AI-Driven Digital Twins for Manufacturing: A Review Across Hierarchical Manufacturing System Levels
Phat Nguyen, Minjung Kim, Elaina Nichols, Hwan‐Sik Yoon
Abstract
Digital Twins (DTs) integrated with Artificial Intelligence (AI) are emerging as transformative tools in smart manufacturing. By bridging the physical and virtual domains, DTs enable real-time monitoring, predictive analytics, and autonomous decision-making. Originally conceived as advanced simulation models, DTs have evolved significantly with the incorporation of AI, which enhances their ability to acquire process knowledge, optimize scheduling, and autonomously control system variables. This evolution transforms DTs from passive representations into prescriptive, self-optimizing systems. AI-driven DTs support a wide range of applications, including predictive maintenance, process optimization, quality control, and dynamic scheduling, using techniques such as deep reinforcement learning and convolutional neural networks.

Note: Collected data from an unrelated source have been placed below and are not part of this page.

Crystal & Symmetry & System & Functional & Remark & Cleavage energy [J/m²] \\
\hline
plutonium triiodide (PuI₃) & Cmcm, orthorhombic & two-dimensional (2D) nanosheet, 2 monolayers & rVV10 & - & 0.3 \\
Nb₂WMo₂S₁₀ & Cm, monoclinic & two-dimensional (2D) nanosheet, thickness 1 layer & rVV10 & - & 0.5 \\
SnMoS₃Se & C2/m, monoclinic & two-dimensional (2D) nanosheet, thickness 1 layer & r2SCAN+rVV10 & - & 0.3 \\
WReS₃Se & Cm, monoclinic & two-dimensional (2D) nanosheet, 2 monolayers & r2SCAN+D3(BJ) & - & 0.5 \\
ZrGeSeTe₃ & Cmc2₁, orthorhombic & two-dimensional (2D) nanosheet, thickness 1 layer & rVV10 & - & 0.4 \\
CuS2C2O6F6 & P-1 & sheet, 2 layers & r2SCAN+D3(BJ) & - & 0.1 \\
In₅GaTeSe₅ & Cm, monoclinic & two-dimensional (2D) nanosheet, thickness 1 layer & PET-MAD-S 1.6+D3(BJ) (machine-learned potential) & - & 0.3 \\
Sb2S2Te & R-3m & sheet, 2 layers & r2SCAN+D4 & - & 0.3 \\
MgMn₂Cl₆ & C2/m, monoclinic & two-dimensional (2D) nanosheet, thickness 1 layer & rVV10 & not the ground state & 0.2 \\
HfZrTiTe₆ & Cm, monoclinic & two-dimensional (2D) nanosheet, 2 monolayers & r2SCAN+D3(BJ) & - & 0.4 \\
GeSeTe & P2₁/m, monoclinic & two-dimensional (2D) nanosheet, thickness 1 layer & r2SCAN+rVV10 & - & 0.4 \\
NbSn₂S₆ & R3̄, rhombohedral & two-dimensional (2D) nanosheet, thickness 1 layer & rVV10 & - & 0.4 \\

These capabilities have been successfully deployed across industrial domains such as CNC machining, robotics, and industrial printing, yielding substantial improvements in efficiency, reliability, and responsiveness. Despite these advancements, the full realization of intelligent DTs relies heavily on the availability of high-fidelity, real-time data and a seamless alignment between physical systems and their digital counterparts. This literature survey provides a state-of-the-art review of AI-driven DTs in manufacturing, highlighting their key applications, challenges, and emerging research directions that will shape the future of intelligent and adaptive manufacturing systems. To present a structured perspective on the evolution and scalability of AI-driven DTs, the application case studies are organized according to four integration levels-machine, cell, shop floor, and enterprise-highlighting how these technologies scale from individual assets to fully interconnected manufacturing ecosystems.